*Task to complete*
Repeat the first line of the listing and each line after it, exactly, through the line containing "We ran LDA on Pb".

==*==

We ran PBEsol on Mg8S6TeSe in Pm and found that its polycrystalline transverse sound velocity is 2.511 km s⁻¹ and its Θ_D (elastic) is 291.4 K.

We ran LDA on Pb substituting for Al (site 2 of 2) in Al2B3N5 in R3m (1 in 8) and found that its total spin moment per cell is 0.970 Bohr magnetons and its maximum atom-resolved spin moment is 0.238 Bohr magnetons.

We ran PBE+D3(BJ) on BiSbTe3 in P2/m and found that its unit cell dimension a is 7.509 angstrom, its b-axis lattice constant is 4.325 angstrom, its length of lattice vector c is 10.36 angstrom, its density is 7.258 g/cm³, its mean NN distance is 3.053 angstrom and its β angle of the conventional unit cell is 104.0 degrees.

We ran WC on Hf4OS7 in P1 and found that its G_H is 42.07 GPa and its Young's modulus (Voigt–Reuss–Hill average) is 111.4 GPa.

We ran PBE on Cu_Cd in CdSb2Zr in P3m1 (11.1% Cu) and found that its unit cell dimension a is 4.750 angstrom, its length of lattice vector c is 6.124 angstrom, its doped-site bond distance d_avg, averaged over the 4 nearest neighbours is 2.683 angstrom and its per-atom volume change ΔV/V_0 is -1.763 %.

When V_N[0] (site 1 of 8) in Ge5N8Si in Pm (28-atom cell) is calculated with PBE+D3(BJ) (remark: doubtful), the total spin moment per cell is 0.997 Bohr magnetons.

We ran LDA on V_N[0] in molybdenum mononitride in P63/mmc (32-atom cell) and found that its DOS near E_F (about ±0.4 eV) is 0.418 states/eV per atom.

When a (100) slab of GeSi in Ama2 (5.9 Å film, hydrogen-capped) is calculated with PBE0@PBE, the calculated bandgap energy is 2.76 eV. In experiments on Si0.5Ge0.5 (alloy, amorphous), the optical gap is 1.43 eV (film, hydrogenated a-Si,Ge:H, about 50 at.% Ge, magnetron sputtered, Tauc plot).

We ran RPBE on Hf2O8SiSn in P-1 (remark: doubtful: it includes the strain energy of another functional's geometry) and found that its formation enthalpy is -2.46 eV atom⁻¹.

When V_Sc[0] (site 1 of 2) in AlGaO6Sc2 in R3 (40-atom cell) is calculated with PBEsol, the total spin moment per cell is 3 Bohr magnetons and the maximum atom-resolved spin moment is 0.394 Bohr magnetons.

We ran PBEsol on Ta_i[0] in tantalum monocarbide in P63mc (32-atom cell, Ta-rich) and found that its E_f is 2.76 eV.

When PtSeTe in Cm is calculated with PBEsol, the unit cell dimension a is 12.07 angstrom, the b-axis lattice constant is 3.910 angstrom, the length of lattice vector c is 8.469 angstrom, the density is 10.03 g/cm³, the mean NN distance is 2.585 angstrom and the β angle of the conventional unit cell is 93.04 degrees.

When SnGeSe2 in Pmn21 is calculated with HSE06, the calculated bandgap energy is 1.09 eV.

We ran r2SCAN+D3(BJ) on Te substituting for Se (site 2 of 2) in MoSeS in P-3m1 (1 in 12) and found that its calculated largest eigenvalue gap in the neighborhood of the Fermi level is 0.575 eV and its calculated highest occupied to lowest unoccupied eigenvalue gap is 0.575 eV. As measured, MoSeS (P3m1) has an optical gap of 1.78 eV (film, 1 layer, 0 K, photoluminescence of the neutral exciton).

When a (110) slab of cubic magnesium silicide (8.9 Å film) is calculated with PBE+D3(BJ), the ionization energy is 3.78 eV.

We ran MACE-MPA-0 (machine-learned potential) on AlGa2O6Ti in R3 and found that its bulk modulus is 185 GPa.

We ran r2SCAN on a (110) slab of Al2AsP in Pmn21 (6.8 Å film) and found that its E_vac − E_CBM is 3.76 eV.

We ran HSE06@PBE on a (110) slab of SiSn in F-43m (10.7 Å film, hydrogen-capped) and found that its ionization energy is 4.85 eV.

When Ge2HfSi3N8 in Pm is calculated with PBEsol, the energy of mixing ΔE_mix (reference states: GeSi2N4 and GeHf2N4, both in space group Pm) is 74.11 meV atom⁻¹.

We ran vdW-DF-C09 on As_S (next to 1 Mo and 2 Nb) in Mo2NbS8W in Pmm2 (1 in 16) and found that its DOS near E_F (about ±0.4 eV) is 0.320 states/eV per atom.

We ran PBE on V_N[0] (site 5 of 8) in Ge3N8Si3 in Pm (28-atom cell, from the pure elements) (remark: doubtful) and found that its E_f is 2.76 eV.

We ran WC on a (100) slab of As2LaRh2 in P4/nmm (4.3 Å film) and found that its work function φ is 3.94 eV.

When hafnium tetrabromide in P2/c is calculated with r2SCAN+D3(BJ) (remark: doubtful), the m_e* is 2.49 m0.

When the (110) surface of B2 NiMn in Pm-3m (8.3 Å film) is calculated with r2SCAN, the magnetic moment is 2.33 μB/atom.

We ran HSE06 on Bi_Sn in As2K2Sn in C2/c (1 in 6) and found that its calculated highest occupied to lowest unoccupied eigenvalue gap is 0.605 eV, its total spin moment per cell is 1 Bohr magnetons and its maximum atom-resolved spin moment is 0.102 Bohr magnetons.

When a thin (100)-oriented layer of MgW (about 12 Å thick, with In for the outermost Mg) is calculated with PBEsol, the work function φ is 4.07 eV.

When CGe2Si2Sn in Cm is calculated with PET-MAD-S 1.6 (machine-learned potential) (remark: without LO-TO splitting), the maximum zone-center phonon frequency (no LO-TO splitting) is 714 1/cm.

When Na2NbO6Ta in R3 is calculated with PBE, the cell volume per atom is 13.3 Å^3/atom.

We ran LDA on a (100) slab of As3In5Sb2 in Imm2 (4.5 Å film) and found that its ionization energy is 5.15 eV.

When a (110) slab of thortveitite-type YDS (5.4 Å film) is calculated with PBEsol, the E_vac − E_CBM is 2.47 eV.

We ran PBE on a (110) slab of Au2Mn in I4/mmm (11.8 Å film) and found that its magnetic moment is 1.39 μB/atom.

When a (001) film of TiC (about 11 Å thick, with Zr for the outermost Ti) is calculated with PBEsol, the work function φ is 3.63 eV.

==*==

*Answer space*
We ran PBEsol on Mg8S6TeSe in Pm and found that its polycrystalline transverse sound velocity is 2.511 km s⁻¹ and its Θ_D (elastic) is 291.4 K.

We ran LDA on Pb substituting for Al (site 2 of 2) in Al2B3N5 in R3m (1 in 8) and found that its total spin moment per cell is 0.970 Bohr magnetons and its maximum atom-resolved spin moment is 0.238 Bohr magnetons.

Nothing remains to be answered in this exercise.